RH Reality Check's Andrea Grimes wrote an extensive report on five cases from recent years in which West Texas women were charged with using illicit drugs while pregnant. As Grimes notes, glazing over the story with a soundbite on the evening news gives some people satisfaction that we've successfully locked up another bad mom. But in the rarely reported aftermath, the charges against the women are often dropped. And why? Because though Texas' law is broad, there are shields in place that bar these women from prosecution for child abuse or endangerment.
The specific exception says that pregnant women cannot be charged for injury to their fetus, nor can doctors who are performing legal abortions. Not only is it on the books, but the law has been upheld. Grimes points out that in 2006, The Texas Court of Criminal Appeals overturned a guilty verdict for two women charged with this kind of crime.
Essentially, the arrests cause a media circus in which the women are raked across the coals, and prosecutors hope that overworked defense attorneys won't realize that their clients have been wrongfully charged. Grimes reports that outside organizations have started to watch for these cases and have managed to successfully intervene in many of them, all while prosecutors unapologetically keep trying the same tactic and bullying women into other charges that, often times, keep them incarcerated.

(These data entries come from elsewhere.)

Simulation summary

[DFT (PBE)] Ta2Nb2C3 (space group R3m): near-Fermi-level density of states (DOS, window half-width ≈ 0.4 eV) = 0.349 states/eV per atom
[DFT-LDA] SrHg (space group Pm-3m, cubic): near-Fermi-level density of states (DOS, window half-width ≈ 0.4 eV) = 0.615 states/eV per atom
[DFT (PBEsol)] Ti3SeS2 (space group Cm, monoclinic), Hf_Ti (next to 3 S and 3 Se), 1 out of 18: near-Fermi-level density of states (DOS, window half-width ≈ 0.4 eV) = 0.321 states/eV per atom
[LAK] TaWMo3P5 (space group P3m1), As substituting for P (site 4 of 5), 1 in 20: near-Fermi-level density of states (DOS, window half-width ≈ 0.4 eV) = 0.374 states/eV per atom
[DFT (PBEsol)] RhCuAl2 (space group Pmm2, orthorhombic), Zn_Cu (site 1 of 3), 1 out of 6: near-Fermi-level density of states (DOS, window half-width ≈ 0.4 eV) = 0.314 states/eV per atom
[r2SCAN meta-GGA] C15 ZrMo2: near-Fermi-level density of states (DOS, window half-width ≈ 0.4 eV) = 0.577 states/eV per atom
[r2SCAN meta-GGA] MgRuSn4 (space group I4/mcm, tetragonal), V_Ru×, simulation box of 24 atoms: near-Fermi-level density of states (DOS, window half-width ≈ 0.4 eV) = 0.318 states/eV per atom
[WC] rock-salt InN (space group Fm-3m, cubic): near-Fermi-level density of states (DOS, window half-width ≈ 0.4 eV) = 0.211 states/eV per atom
[r2SCAN meta-GGA] rutile WO2 (space group P42/mnm, tetragonal), N_O, with 12.5% nitrogen: near-Fermi-level density of states (DOS, window half-width ≈ 0.4 eV) = 0.325 states/eV per atom
[DFT (PBEsol)] Si2CGe (space group P3m1, trigonal), Ge_C×, simulation box of 36 atoms: near-Fermi-level density of states (DOS, window half-width ≈ 0.4 eV) = 0.229 states/eV per atom
[r2SCAN meta-GGA] LaRu3Si2 (space group P6/mmm, hexagonal), Ba_La, 1 out of 9: near-Fermi-level density of states (DOS, window half-width ≈ 0.4 eV) = 0.411 states/eV per atom
[r2SCAN meta-GGA] Nb6AlGa (space group Pm-3, cubic): near-Fermi-level density of states (DOS, window half-width ≈ 0.4 eV) = 1.191 states/eV per atom, alloy formation enthalpy from the Pm-3n parent compounds Nb3Ga and Nb3Al = -4.117 meV per atom
[PW91] ZrTiSi2 (space group P21/m), Zn substituting for Si (next to 2 Si, 4 Ti and 3 Zr), under +1% of biaxial strain in the (100) plane (on the ordered crystal's own axes), 25% Zn: near-Fermi-level density of states (DOS, window half-width ≈ 0.4 eV) = 0.602 states/eV per atom
[r2SCAN meta-GGA] anti-rutile Ti2N, O_i×, simulation box of 24 atoms: near-Fermi-level density of states (DOS, window half-width ≈ 0.4 eV) = 0.470 states/eV per atom
[r2SCAN meta-GGA] Pu2C3-type La2C3: near-Fermi-level density of states (DOS, window half-width ≈ 0.4 eV) = 0.609 states/eV per atom
[r2SCAN+D3(BJ)-ATM] ScAgGe (space group P31m, trigonal), Sc_i×, simulation box of 27 atoms (remark: doubtful: a label or description may not fit the structure that was computed): near-Fermi-level density of states (DOS, window half-width ≈ 0.4 eV) = 0.411 states/eV per atom
[DFT (PBE)] Mg3Al4 (space group C2/m): near-Fermi-level density of states (DOS, window half-width ≈ 0.4 eV) = 0.374 states/eV per atom
[DFT (PBE)] TaNbS2Te2 (space group P-6m2, hexagonal) (remark: doubtful): near-Fermi-level density of states (DOS, window half-width ≈ 0.4 eV) = 0.783 states/eV per atom
[DFT (PBEsol)] 2H-LaBr2, Sr_La, 1 out of 8 (remark: doubtful): near-Fermi-level density of states (DOS, window half-width ≈ 0.4 eV) = 0.826 states/eV per atom
[DFT (PBEsol)] Fe2Co6NiSi3 (space group P-3m1, trigonal), Ge_Si (14-fold site), with 11.1% germanium: near-Fermi-level density of states (DOS, window half-width ≈ 0.4 eV) = 0.864 states/eV per atom, near-EF spin polarization = -43.28 %, total magnetization of the cell = 36.74 Bohr magnetons, largest atomic spin magnetic moment = 2.730 Bohr magnetons
[DFT (PBEsol)] orthorhombic Mo2C: near-Fermi-level density of states (DOS, window half-width ≈ 0.4 eV) = 0.581 states/eV per atom
[DFT (PBEsol)] TiCrN2 (space group P4/mmm, tetragonal), Mo_Cr, with 12.5% molybdenum: near-Fermi-level density of states (DOS, window half-width ≈ 0.4 eV) = 0.467 states/eV per atom, near-EF spin polarization = 14.60 %, total magnetization of the cell = 15.96 Bohr magnetons, largest atomic spin magnetic moment = 2.298 Bohr magnetons
[WC] Ru3Pt (space group Imm2, orthorhombic), Ru_Pt×, simulation box of 36 atoms: near-Fermi-level density of states (DOS, window half-width ≈ 0.4 eV) = 1.075 states/eV per atom
[DFT (PBEsol)] TaNbSe2Te2 (space group P-6m2), neutral Te-on-Se antisite, 24-atom cell (remark: doubtful): near-Fermi-level density of states (DOS, window half-width ≈ 0.4 eV) = 0.749 states/eV per atom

In Texas, a drunk driver who kills a pregnant mother can be charged as if the fetus was already born. But in cases where even staunch conservatives such as Gov. Rick Perry and Texas Attorney General Greg Abbott are saying that exceptions should be in place, that's probably done with good reason. So it's unclear why West Texas law enforcement feels that its their duty to enforce rules that they absolutely know will not hold in the court of law, other than its more of the same personhood crusade that we've seen popping up across the country. Yeehaw.